Condor is a high-throughput computing software framework for coarse-grained distributed parallelization of computationally intensive tasks. [1] It can be used to manage workload on a dedicated cluster of computers, and/or to farm out work to idle desktop computers — so-called cycle scavenging. Condor runs on Linux, Unix, Mac OS X, FreeBSD, and contemporary Windows operating systems. Condor can seamlessly integrate both dedicated resources (rack-mounted clusters) and non-dedicated desktop machines (cycle scavenging) into one computing environment.

Condor is developed by the Condor team at the University of Wisconsin-Madison and is freely available for use. Condor follows an open source philosophy (it's licensed under the Apache License 2.0)[2].
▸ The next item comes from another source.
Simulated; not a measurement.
{"formula": "CaH2", "space_group": "P6_3/mmc", "property": "relaxed structure and formation energy", "method": {"name": "r²SCAN", "program": "dft", "known_error": "On compounds other than oxides and halides in our tests, it missed measured formation enthalpies by 0.06 eV per atom and volumes by 1.6% on average. Its competing phases and elements may have used any of our builds. Put on one zero, their energies agreed within 0.13 meV per atom in nine of ten, but about one magnetic run in fifty ended in another state."}, "notes": ["A learned potential took the relaxation's first steps, and DFT finished it. No distortion of lower symmetry was looked for, except any that an order of spins or orbitals brings, so the crystal may be unstable against one.", "The hull is built from a list of measured and predicted phases of these elements, in the same method. Most of those were relaxed by a learned potential and then loosely by DFT, which in a few left the potential's cell as it was.", "The formation energy leaves out zero-point energy, which matters with so much hydrogen.", "A label such as H1 counts that element's sites, in the structure's order.", "The formation energy is relative to fcc Ca and H₂ molecules.", "A real form can lie above another if it is made at high pressure or temperature. DFT can also misrank two forms, as r²SCAN puts rutile above anatase, and hcp Co above bcc.", "The gap in r²SCAN is typically 20 to 30% too narrow, by our tests."], "structure": {"cell": {"a": 3.798, "c": 5.334}, "sites": [["Ca", "2c", "1/3", "2/3", 0.25], ["H", "2a", 0, 0, 0], ["H", "2d", "1/3", "2/3", 0.75]], "relaxed_in": "r²SCAN", "before_relaxation": {"source": "a calculated one from the Materials Project", "space_group": "Cmcm", "cell": {"a": 3.78, "b": 6.657, "c": 5.346}, "sites": [["Ca", "4c", 0, 0.3378, 0.25], ["H", "4a", 0, 0, 0], ["H", "4c", 0, 0.6689, 0.25]]}}, "values": {"formation_energy_eV_per_atom": -0.612, "energy_above_hull_meV_per_atom": 61, "cohesive_energy_eV_per_atom": 2.86, "band_gap_eV": 1.11, "gap_is_direct": false, "least_direct_gap_eV": 2.82, "density_g_per_cm3": 2.1, "volume_Å3_per_atom": 11.11, "magnetic_order": "none", "dimensions_of_bonding": 3, "is_polar": false, "nearest_neighbours_Å": {"Ca–H": 2.19}, "neighbours": {"Ca": "11 H (3 at 2.19, 6 at 2.57 and 2 at 2.67 Å)", "H1": "6 Ca at 2.57 Å", "H2": "5 Ca (3 at 2.19 and 2 at 2.67 Å)"}, "shortest_distances_of_other_pairs_Å": {"Ca–Ca": 3.45}, "lowest_mixture_of_other_formulas": [{"formula": "CaH", "space_group": "P4/nmm", "share_of_atoms": 0.667, "formation_energy_eV_per_atom": -0.483, "structure_is_from": "Alexandria"}, {"formula": "H2", "share_of_atoms": 0.333}], "energy_above_that_mixture_meV_per_atom": -290}, "measured": ["Measured on CaH2 (Pnma): cohesive energy 2.75 eV per atom.", "Measured on CaH2 (distorted PbCl2 type, Pnma): density 1.9 g/cm³.", "Measured on CaH2 (orthorhombic, Pnma): formation enthalpy -188.7 kJ/mol (298 K).", "Measured on CaH2 (Pnma): formation enthalpy -186.2 kJ/mol (298 K).", "Measured on CaH2 (Pnma): volume 12.25 Å³/atom (150 K, diffraction).", "Measured on CaH2 (Pnma): volume 11.98 Å³/atom (diffraction)."], "notes_on_the_results": {"notes": ["The crystal's relaxation began in space group Cmcm with 6 atoms in the primitive cell, and ended within 0.03 Å of the higher symmetry of space group P6_3/mmc.", "Through its 11 H, Ca shares faces with 12 Ca, and corners with 8 Ca.", "The crystal lies 61 meV per atom above another structure of this formula, a measured one (COD 4103660) in space group Pnma. That structure has a formation energy of −0.673 eV per atom and 11.8 Å³ per atom, and is listed with 12 atoms in its primitive cell. On its own mesh of k-points, that structure's gap is 3.6 eV in r²SCAN.", "The relaxed crystal is itself among the listed phases, one from the Materials Project, and the Materials Project or the COD lists a sample in that entry's space group, which needn't be the relaxed crystal's.", "No moments survive from a start with parallel spins.", "The band gap is indirect, from Γ to H. The least direct gap lies at a point near k = (0, 0, 0.17). Here k is in the reciprocal axes of the conventional cell."]}, "run_times": {"relaxation_and_ground_state": ["r²SCAN single point (6 atoms, 144 k-points, spin-polarised): 5 s on 4 vCPUs (AMD EPYC).", "r²SCAN relaxation, 2 runs (6 atoms, 6 steps): 7 s (144 k-points) and 13 s (600 k-points) on 4 vCPUs (AMD EPYC).", "r²SCAN single point with band energies, 2 runs (6 atoms, 144 k-points): 5 s (bands at 18 k-points) and 6 s (bands at 141 k-points) on 4 vCPUs (AMD EPYC).", "Together these used 2.4 vCPU-minutes."]}}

By way of example, the NASA Advanced Supercomputing facility (NAS) Condor pool consists of approximately 350 SGI and Sun workstations purchased and used for software development, visualization, email, document preparation, etc. [3] Each workstation runs a daemon that watches user I/O and CPU load. When a workstation has been idle for two hours, a job from the batch queue is assigned to the workstation and will run until the daemon detects a keystroke, mouse motion, or high non-Condor CPU usage. At that point, the job will be removed from the workstation and placed back on the batch queue.

Condor can run both sequential and parallel jobs. Sequential jobs can be run in several different "universes", including "vanilla" which provides the ability to run most "batch ready" programs, and "standard universe" in which the target application is re-linked with the Condor I/O library which provides for remote job I/O and job checkpointing. Condor also provides a "local universe" which allows jobs to run on the "submit host".

In the world of parallel jobs, Condor supports the standard MPI and PVM (Goux, et al. 2000) in addition to its own Master Worker "MW" library for extremely parallel tasks.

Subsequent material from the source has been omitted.